A new grand jury charges the men in a shooting that inflamed anti-American sentiment in Iraq and heightened diplomatic sensitivities amid an ongoing war. The men were hired to guard U.S. diplomats.
The guards are accused of opening fire in busy Nisoor Square on Sept. 16, 2007. Seventeen Iraqi civilians died, including women and children. Prosecutors say the heavily armed Blackwater convoy used machine guns and grenades in an unprovoked attack. Defense lawyers argue their clients are innocent men who were ambushed by Iraqi insurgents.
At the time, CBS News found the Iraqi witness accounts of the shootings were consistent. They said a four-vehicle Blackwater convoy drove into a traffic circle but was blocked by barriers protecting a maintenance crew, reported CBS News correspondent Elizabeth Palmer. The Blackwater guards threw water bottles, warning the cars to stop, but as one car continued to inch forward, Blackwater started shooting, instantly killing the driver.
The indictment revives a case that has lingered for years in Washington's federal court.
The guards were charged with manslaughter and weapons violations in 2008, but a federal judge the following year dismissed the case, ruling the Justice Department withheld evidence from a grand jury and violated the guards' constitutional rights. The dismissal outraged many Iraqis, who said it showed Americans consider themselves above the law. Vice President Joe Biden, speaking in Baghdad in 2010, expressed his "personal regret" for the shootings.
A federal appeals court reinstated the case in 2011, saying now-retired Judge Ricardo Urbina had wrongly interpreted the law.
Prosecutors again presented evidence before a grand jury, and U.S. District Judge Royce Lamberth gave the Justice Department until Monday to decide what to do with the case.

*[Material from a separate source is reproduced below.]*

Simulation summary

crystal & case & theory & remark & result \\
\hline
flake-C10 adsorbed on Rh(211) & flake-C10: two fused rings of six bare carbon atoms & r²SCAN+rVV10//rev-vdW-DF2 & the same calculation in rev-vdW-DF2 missed its lab check; the slab's lower magnetic state isn't used & formation energy ΔE$_f$ with respect to gaseous CH$_4$ and H$_2$ 17.55 eV \\
substitutional N at the O site in amorphous InGaZnO$_4$ & at an O site with original bond lengths of 1.89 and 1.89 Å (Ga–O) and 2.20 Å (In–O), E$_F$ at the CBM, relative to ½N$_2$ and ½O$_2$ & r²SCAN & a learned potential made the glass; not checked against measurements, and a related check on crystals missed; a single hole may be bound too weakly; one site in one model & energy required to form the defect in charge state 0 4.44 eV \\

The defendants include Dustin Heard, a retired U.S. Marine from Knoxville, Tenn.; Evan Liberty, a retired U.S. Marine from Rochester, N.H.; Nick Slatten, a former U.S. Army sergeant from Sparta, Tenn., and Paul Slough, a U.S. Army veteran from Keller, Texas.

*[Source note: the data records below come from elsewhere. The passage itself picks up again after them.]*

At the r2SCAN meta-GGA level, AgOsCl6 in P4_2/m, no. 84 shows a minimum Os–Cl interatomic distance of 2.30 Å and a minimum Ag–Cl interatomic distance of 2.64 Å. According to r2SCAN+rVV10, Hg2TeI in Ima2, no. 46 has a mean interband ε″ (800–2500 nm) of 1.0.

First-principles data

[HSE06] CmPt₂ (#227), neutral Cm at the Pt position (CmPt), calculated in a cell of 24 atoms: density of states within about 0.4 eV of the Fermi level = 0.409 states/eV per atom, spin polarisation near the Fermi level = 12.27 %, net spin moment of the cell = 64.85 μB, largest spin moment on one atom = 6.946 μB
[r2SCAN] CuSn₂GaO₄ (#12), F at the O position (FO) (next to 1 Ga and 3 Sn), 1/16 substitution: substitution energy = 0.27 eV
[r2SCAN] K₄H₃F (#139), (100) slab, thickness t = 13.7 Å: surface energy = 0.17 J/m²
[MACE-MPA-0 (machine-learned potential)] Ga₄Al₂N₅P (#8), neutral Ga monovacancy (VGa) (site 1 of 4), 36-site supercell, all Δμ = 0 relative to the elemental phases: formation energy = 3.90 eV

Slatten is charged with 14 counts of voluntary manslaughter and 16 counts of attempt to commit manslaughter; Liberty and Heard are charged with 13 counts of voluntary manslaughter and 16 counts of attempt to commit manslaughter; and Slough is charged with 13 counts of voluntary manslaughter and 18 counts of attempt to commit manslaughter. All four were also charged with one count of using and discharging a firearm during and in relation to a crime of violence.

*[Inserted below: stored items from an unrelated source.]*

{"formula": "Lu2Rh2Sb", "sg": "Immm", "case": "on the lattice of La2Rh2Sb", "xc": "PBEsol", "calculated energy gap [eV]": 0.00}
{"formula": "B20 RuSi", "case": "ε = +1% along [110], all other strain components zero", "xc": "r²SCAN", "lowest q = 0 optical phonon frequency ν_opt (minus sign if imaginary) [1/cm]": 164.7}
{"formula": "Y3Sc2InN6", "sg": "P2/m", "xc": "vdW-DF2", "electron effective mass [m₀]": 0.30}
{"formula": "orthorhombic In2Ga3BSb6", "sg": "Pmm2", "xc": "BEEF-vdW", "remark": "doubtful: it includes the strain energy of another functional's geometry", "formation energy from the elements [eV/atom]": 0.07}
{"formula": "bixbyite In2O3", "case": "(111) plane strained biaxially by +3%, remaining dimensions unchanged", "xc": "r²SCAN+D3(BJ)", "one-third of the trace of the high-frequency dielectric tensor": 4.546, "direction-averaged n(0)": 2.132, "observed": "unstrained In2O3 (Ia-3): electronic permittivity = 3.95, refractive index = 1.95 (at 1250 nm)"}
{"formula": "β-CoGa", "case": "uniaxially strained by -1% along [001]", "xc": "HSE06", "density of states within about 0.2 eV of the Fermi energy [states/eV per atom]": 0.282, "mean Fermi speed [10⁵ m/s]": 4.126, "total energy per atom referenced to zero strain [meV per atom]": 0.914, "uniaxial stress σ (positive in tension) [GPa]": -2.396}
{"formula": "tetragonal Ag2ZnSiO4", "sg": "I-42m", "xc": "DD-r²SCANH", "calculated lowest direct bandgap [eV]": 3.299}
{"formula": "Ba", "sg": "Im-3m", "case": "+3% biaxial strain in the (001) plane, other dimensions held", "xc": "r²SCAN", "average distance from each atom to its closest neighbor [Å]": 4.478, "shortest Ba–X distance (X in the first shell) [Å]": 4.478, "maximum first-shell Ba–neighbour separation r_max [Å]": 4.478}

They were charged under the Military Extraterritorial Jurisdiction Act, a statute that allows the government to prosecute certain government employees and contractors for crimes committed overseas. Defense lawyers have argued that statute does not apply in this case since the guards were working as State Department contractors, not for the military.
Prosecutors last month agreed to dismiss their case against a fifth guard, Donald Ball, a retired Marine from West Valley City, Utah. A sixth guard, Jeremy Ridgeway of California, pleaded guilty and is awaiting sentencing.
The Justice Department had earlier dropped Slatten from the case, but after the appeals court decision reinstated the prosecution, the government said he remained a defendant.
The company formerly known as Blackwater Worldwide is under new ownership and is now headquartered in Virginia. It had changed its name to Xe Services, but the company was sold to a group of investors who then changed the name to Academi.
Blackwater founder Erik Prince is no longer affiliated with the company.
In moving forward with the case, the government will seek to overcome some of the legal problems that have dogged the prosecution. The case ran into trouble because the State Department promised the guards that their statements explaining what happened would not be used for criminal prosecution. The five guards told investigators that they fired their weapons, a crucial admission. Because of a limited immunity deal, prosecutors had to build their case without those statements, a high legal hurdle. In dismissing the case, Urbina said prosecutors had read the statements, reviewed them in the investigation and used them to question witnesses and get search warrants.
Court documents also reveal conflicting evidence, with some witnesses saying the Blackwater convoy was under fire and others saying it was not.